What the task requires =>
No line of the records may be dropped; print them all again exactly.

The input =>
Simulation summary

According to r2SCAN meta-GGA, GdCuGe<sub>24</sub>Si<sub>32</sub>P<sub>5</sub>H in No. 1 has a bulk modulus of 80 GPa.

According to DFT-LDA, Hf<sub>18</sub>Si<sub>19</sub> in No. 115 has a density of 10.29 g/cm³, an energy above competing phases of 44 meV/atom and a states at Fermi level of 0.23 per eV per atom.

Simulation summary

(101)-oriented α-cristobalite SiO2 with a single-silanol surface concentration of 4.9 × 10¹⁴ cm⁻², surface O atom (bonded to Si, and to Hf of the adsorbate; 0.3 Å below the adsorbate-free surface's top heavy atom) beside the adsorbed product of the step O-Hf(NEtMe)3* + H2O → O-Hf(NEtMe)2(OH)* + HNEtMe (earlier: Hf(NEtMe)4 binds at O-H and loses NEtMe as HNEtMe), θ = 0.61 nm⁻² by r2SCAN+rVV10 (remark: the product may have lower forms) → internuclear distance of the oxygen-silicon bond 1.59 Å, r(O_surf–Hf_ads) 1.98 Å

First-principles data

Task: estimate the r2SCAN meta-GGA result for MgFeBi2O6 [R3].
Answer: D(E) averaged from about 0.4 eV below to about 0.4 eV above EF 0.228 states/eV per atom, spin polarization P close to the Fermi level 98.68 % and maximum local spin moment 3.348 Bohr magnetons

Task: estimate the AM05 result for sulfur substituting for boron in Zr₂B [R3̄m] (substituted fraction x = 1/8) (remark: doubtful: it includes the strain energy of another functional's geometry).
Answer: substitutional energy 2.0 eV

Q: What does DFT (PBEsol) give for YFeF₆ [C2/m]?
A: The length of lattice vector a is 5.288 Å, the lattice constant b is 8.444 Å, the lattice parameter c is 5.155 Å, the mass density is 3.822 g/cm^3, the ⟨dNN⟩ is 1.969 Å and the cell angle beta (conventional cell) is 102.4 deg.

Q: What does HSE06 hybrid DFT give for Cs₂SbOF₅(100) [I4mm] (slab thickness = 12.6 Å)?
A: The calculated band-gap energy is 5.0 eV.

Task: estimate the r2SCAN meta-GGA result for chlorine substituting for oxygen (5-fold site) in YVO₃ [Pnma] (substituted fraction x = 1/24).
Answer: length of lattice vector a 5.744 Å, lattice constant b 7.581 Å, lattice parameter c 5.309 Å, average distance from the impurity site to the 2 nearest atoms 2.305 Å and volume change per atom 2.985 %

Q: What does DFT (PBEsol) give for LaRhGe [I4₁md]?
A: The volume is 22 Å³ per atom.

Task: estimate the r2SCAN meta-GGA result for BaAuGe2 [Cmcm].
Answer: length of lattice vector a 4.810 Å, lattice constant b 18.36 Å, lattice parameter c 4.475 Å, mass density 8.062 g/cm^3, ⟨dNN⟩ 2.811 Å and minimum atomic pair distance r_min 2.603 Å

Task: estimate the HISS result for the (10-10) surface of ScAu5 [P-62m] (17.3 Å film).
Answer: D(E) averaged from about 0.2 eV below to about 0.2 eV above EF 0.364 states/eV per atom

First-principles data

[r2SCAN+D4] trigonal MgHg₄S₅ (space group P3m1, #156), P3m1 chemical order, 10% hetero-pairs (remark: doubtful: it includes the strain energy of another functional's geometry): total energy with respect to the P3m1 configuration with 20% unlike-atom pairs = -1.159 meV/atom
[CHGNet 0.3.0+D3(BJ) (machine-learned potential)] orthorhombic HoSI (space group Pmmn, #59): atomic volume = 33.0 A^3/atom
[r²SCAN] MgMn3SeSTe2 (space group Cm), on the lattice of MgCd3SeSTe2: net spin moment = 1.88 μ_B/atom
[r²SCAN] rhombohedral BaAg₄Sb₂ (space group R3̄m, #166): D(E) averaged from about 0.2 eV below to about 0.2 eV above EF = 0.130 states/eV per atom
[r²SCAN] tetragonal Mo₅Sb₄ (space group I4/m, #87): calculated density = 9.000 g/cm³, average nearest-neighbor distance = 2.703 angstrom, cell parameter a = 10.16 angstrom, lattice parameter c = 3.457 angstrom, average first-shell bond length around the Mo site = 2.874 angstrom
[r²SCAN] rhombohedral Ag₃AsO₄ (space group R3c, #161), +0.5% strain applied along the [112̄0] axis: lattice parameter c = 10.59 angstrom, calculated density = 6.615 g/cm³, average nearest-neighbor distance = 1.919 angstrom, shortest bond length from As to its first coordination sphere = 1.697 angstrom, distance from arsenic to the furthest atom in its first coordination sphere = 1.716 angstrom, ⟨ε⊥⟩ = -0.211 % [measured: unstrained Ag3AsO4 (P-43n): density 6.657 g/cm³ (298 K)]
[PBEsol] cubic AgCr₄MnSe₈ (space group F4̄3m, #216): E_form = -0.42 eV/atom
[r²SCAN] cubic Fe₃Ge (space group Pm3̄m, #221), -2% strain applied along the [001] axis: D(E) averaged from about 0.2 eV below to about 0.2 eV above EF = 0.393 states/eV per atom, Fermi velocity averaged over the Fermi surface = 5.265 10⁵ m/s, near-EF spin polarization = 8.65 %, largest local magnetic moment (spin contribution) = 2.728 Bohr magnetons [measured: unstrained Fe3Ge (Pm-3m): ordered moment 2.2 μB (for Fe, by magnetisation measurements)]
[r2SCAN+D3(BJ)] monoclinic C₆N₆O₃ (space group P2₁, #4), P = 2 GPa (remark: doubtful): mh* (harmonic average over directions) = 3.570 m₀
[PBEsol+SOC] tetragonal SmB₅C (space group P4mm, #99), +1% isotropic strain within the (001) plane: net spin moment = 0.84 μ_B/atom
[optB88-vdW] MnRh2Ga4 (space group P4/mmm): net spin moment = 0.00 μ_B/atom
[r²SCAN] YCo3Ni2 (space group P6/mmm), spins up-up-down (remark: doubtful): E − E(parallel-spin start) = 218.5 meV per Co atom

Expected answer =>
Simulation summary

According to r2SCAN meta-GGA, GdCuGe<sub>24</sub>Si<sub>32</sub>P<sub>5</sub>H in No. 1 has a bulk modulus of 80 GPa.

According to DFT-LDA, Hf<sub>18</sub>Si<sub>19</sub> in No. 115 has a density of 10.29 g/cm³, an energy above competing phases of 44 meV/atom and a states at Fermi level of 0.23 per eV per atom.

Simulation summary

(101)-oriented α-cristobalite SiO2 with a single-silanol surface concentration of 4.9 × 10¹⁴ cm⁻², surface O atom (bonded to Si, and to Hf of the adsorbate; 0.3 Å below the adsorbate-free surface's top heavy atom) beside the adsorbed product of the step O-Hf(NEtMe)3* + H2O → O-Hf(NEtMe)2(OH)* + HNEtMe (earlier: Hf(NEtMe)4 binds at O-H and loses NEtMe as HNEtMe), θ = 0.61 nm⁻² by r2SCAN+rVV10 (remark: the product may have lower forms) → internuclear distance of the oxygen-silicon bond 1.59 Å, r(O_surf–Hf_ads) 1.98 Å

First-principles data

Task: estimate the r2SCAN meta-GGA result for MgFeBi2O6 [R3].
Answer: D(E) averaged from about 0.4 eV below to about 0.4 eV above EF 0.228 states/eV per atom, spin polarization P close to the Fermi level 98.68 % and maximum local spin moment 3.348 Bohr magnetons

Task: estimate the AM05 result for sulfur substituting for boron in Zr₂B [R3̄m] (substituted fraction x = 1/8) (remark: doubtful: it includes the strain energy of another functional's geometry).
Answer: substitutional energy 2.0 eV

Q: What does DFT (PBEsol) give for YFeF₆ [C2/m]?
A: The length of lattice vector a is 5.288 Å, the lattice constant b is 8.444 Å, the lattice parameter c is 5.155 Å, the mass density is 3.822 g/cm^3, the ⟨dNN⟩ is 1.969 Å and the cell angle beta (conventional cell) is 102.4 deg.

Q: What does HSE06 hybrid DFT give for Cs₂SbOF₅(100) [I4mm] (slab thickness = 12.6 Å)?
A: The calculated band-gap energy is 5.0 eV.

Task: estimate the r2SCAN meta-GGA result for chlorine substituting for oxygen (5-fold site) in YVO₃ [Pnma] (substituted fraction x = 1/24).
Answer: length of lattice vector a 5.744 Å, lattice constant b 7.581 Å, lattice parameter c 5.309 Å, average distance from the impurity site to the 2 nearest atoms 2.305 Å and volume change per atom 2.985 %

Q: What does DFT (PBEsol) give for LaRhGe [I4₁md]?
A: The volume is 22 Å³ per atom.

Task: estimate the r2SCAN meta-GGA result for BaAuGe2 [Cmcm].
Answer: length of lattice vector a 4.810 Å, lattice constant b 18.36 Å, lattice parameter c 4.475 Å, mass density 8.062 g/cm^3, ⟨dNN⟩ 2.811 Å and minimum atomic pair distance r_min 2.603 Å

Task: estimate the HISS result for the (10-10) surface of ScAu5 [P-62m] (17.3 Å film).
Answer: D(E) averaged from about 0.2 eV below to about 0.2 eV above EF 0.364 states/eV per atom

First-principles data

[r2SCAN+D4] trigonal MgHg₄S₅ (space group P3m1, #156), P3m1 chemical order, 10% hetero-pairs (remark: doubtful: it includes the strain energy of another functional's geometry): total energy with respect to the P3m1 configuration with 20% unlike-atom pairs = -1.159 meV/atom
[CHGNet 0.3.0+D3(BJ) (machine-learned potential)] orthorhombic HoSI (space group Pmmn, #59): atomic volume = 33.0 A^3/atom
[r²SCAN] MgMn3SeSTe2 (space group Cm), on the lattice of MgCd3SeSTe2: net spin moment = 1.88 μ_B/atom
[r²SCAN] rhombohedral BaAg₄Sb₂ (space group R3̄m, #166): D(E) averaged from about 0.2 eV below to about 0.2 eV above EF = 0.130 states/eV per atom
[r²SCAN] tetragonal Mo₅Sb₄ (space group I4/m, #87): calculated density = 9.000 g/cm³, average nearest-neighbor distance = 2.703 angstrom, cell parameter a = 10.16 angstrom, lattice parameter c = 3.457 angstrom, average first-shell bond length around the Mo site = 2.874 angstrom
[r²SCAN] rhombohedral Ag₃AsO₄ (space group R3c, #161), +0.5% strain applied along the [112̄0] axis: lattice parameter c = 10.59 angstrom, calculated density = 6.615 g/cm³, average nearest-neighbor distance = 1.919 angstrom, shortest bond length from As to its first coordination sphere = 1.697 angstrom, distance from arsenic to the furthest atom in its first coordination sphere = 1.716 angstrom, ⟨ε⊥⟩ = -0.211 % [measured: unstrained Ag3AsO4 (P-43n): density 6.657 g/cm³ (298 K)]
[PBEsol] cubic AgCr₄MnSe₈ (space group F4̄3m, #216): E_form = -0.42 eV/atom
[r²SCAN] cubic Fe₃Ge (space group Pm3̄m, #221), -2% strain applied along the [001] axis: D(E) averaged from about 0.2 eV below to about 0.2 eV above EF = 0.393 states/eV per atom, Fermi velocity averaged over the Fermi surface = 5.265 10⁵ m/s, near-EF spin polarization = 8.65 %, largest local magnetic moment (spin contribution) = 2.728 Bohr magnetons [measured: unstrained Fe3Ge (Pm-3m): ordered moment 2.2 μB (for Fe, by magnetisation measurements)]
[r2SCAN+D3(BJ)] monoclinic C₆N₆O₃ (space group P2₁, #4), P = 2 GPa (remark: doubtful): mh* (harmonic average over directions) = 3.570 m₀
[PBEsol+SOC] tetragonal SmB₅C (space group P4mm, #99), +1% isotropic strain within the (001) plane: net spin moment = 0.84 μ_B/atom
[optB88-vdW] MnRh2Ga4 (space group P4/mmm): net spin moment = 0.00 μ_B/atom
[r²SCAN] YCo3Ni2 (space group P6/mmm), spins up-up-down (remark: doubtful): E − E(parallel-spin start) = 218.5 meV per Co atom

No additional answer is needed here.